Yes, I guess having now the recovery address in the bug table instead of 
the extable is rather more efficient.

Maybe DO_ONCE_LITE could be replaced by DO_ONCE which uses jump_label ? 
Not sure it is worth a specific patching implementation, is it ?

Christophe
diff mbox series

Patch

diff --git a/arch/powerpc/include/asm/bug.h b/arch/powerpc/include/asm/bug.h
index dec73137fea0..0ea7b9fe0305 100644
--- a/arch/powerpc/include/asm/bug.h
+++ b/arch/powerpc/include/asm/bug.h
@@ -14,6 +14,7 @@ 
 .macro __EMIT_BUG_ENTRY addr,file,line,flags
 	 .section __bug_table,"aw"
 5001:	 .4byte \addr - .
+	 .4byte 0
 	 .4byte 0
 	 .4byte 5002f - .
 	 .short \line, \flags
@@ -27,6 +28,7 @@ 
 .macro __EMIT_BUG_ENTRY addr,file,line,flags
 	 .section __bug_table,"aw"
 5001:	 .4byte \addr - .
◆ ◆ ◆ ◆ ◆ ◆ ◆
» **WHAT YOU HAVE TO DO**
Using the powerpc bug table patch message, answer these short questions:
(a) What does the writer suggest could replace DO_ONCE_LITE?
(b) Which name appears on the line right before "diff mbox series"?
(c) What is the full path of the file on the line that begins with "+++", leaving off the leading "b/"?
◆ ◆ ◆ ◆ ◆ ◆ ◆
rev-vdW-DF2 predicts that acetic acid adsorbed on bare TiN(111), ending in Ti (coverage 1.08 per nm², intact) (remark: the program warned about an electronic state; may include a change of the slab's magnetic state; at best metastable, as a reacted form is lower in r2SCAN+rVV10) has a shortest bond from adsorbate C to surface Ti of 2.15 Å.
rev-vdW-DF2 gives CH3 adsorbed on Si/Ti-terminated Ti5Si3(0001) (remark: the program warned about an electronic state) a shortest C–Ti bond length between adsorbate and surface of 2.35 Å and a C-H bond length of the adsorbed species of 1.13 Å.
r²SCAN+rVV10 gives thiophene adsorbed on bare C54-TiSi2(001) (molecular adsorption, coverage 0.64 nm⁻²) (remark: the thin slab distorts; the surface is metastable, as it has a lower form) a shortest bond from adsorbate C to surface Ti of 2.66 Å, a shortest bond from adsorbate S to surface Ti of 2.65 Å, a shortest bond from adsorbate C to surface Si of 1.95 Å, a largest change in S–C bond distance upon adsorption of 0.133 Å, a largest C-C bond length change, adsorbed minus free molecule of 0.125 Å and a largest change in C–H bond distance upon adsorption of 0.014 Å.
r²SCAN+rVV10 predicts that pyrrole adsorbed on hydroxylated anatase TiO2(001), with 4.7 terminal OH per nm² (molecular adsorption, coverage 0.78 nm⁻²) (remark: the real surface's reconstruction is left out) has a shortest bond from adsorbate C to surface Ti of 2.78 Å, a smallest H-acceptor separation among adsorbate-donated N-H···O hydrogen bonds of 2.04 Å, a largest C-C bond length change, adsorbed minus free molecule of 0.014 Å and a largest change in N–H bond distance upon adsorption of 0.011 Å.
rev-vdW-DF2 predicts that CHC adsorbed at the Al-terminated γ-TiAl(110) surface has a shortest C–Ti bond length between adsorbate and surface of 2.02 Å, a shortest C–Al bond length between adsorbate and surface of 2.05 Å, a d(C–C) in the adsorbate of 1.44 Å and a C-H bond length of the adsorbed species of 1.10 Å.
r²SCAN+rVV10 predicts that 4-hydroxypent-3-en-2-one adsorbed on the bare Ti(0001) surface (molecular adsorption, coverage 0.84 nm⁻²) (remark: the slab's magnetism is unchecked; the slab's magnetism is probably much exaggerated; at best metastable, as a reacted form is lower in r2SCAN+rVV10) has a shortest bond from adsorbate C to surface Ti of 2.19 Å, a shortest bond from adsorbate O to surface Ti of 2.01 Å, a shortest bond from adsorbate H to surface Ti of 2.18 Å, a largest change in C–O bond distance upon adsorption of 0.217 Å, a largest C-C bond length change, adsorbed minus free molecule of 0.165 Å and a largest change in O–H bond distance upon adsorption of -0.068 Å.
◆ ◆ ◆ ◆ ◆ ◆ ◆
» **EXERCISE OUTPUT**
(a) DO_ONCE, which uses jump_label
(b) Christophe
(c) arch/powerpc/include/asm/bug.h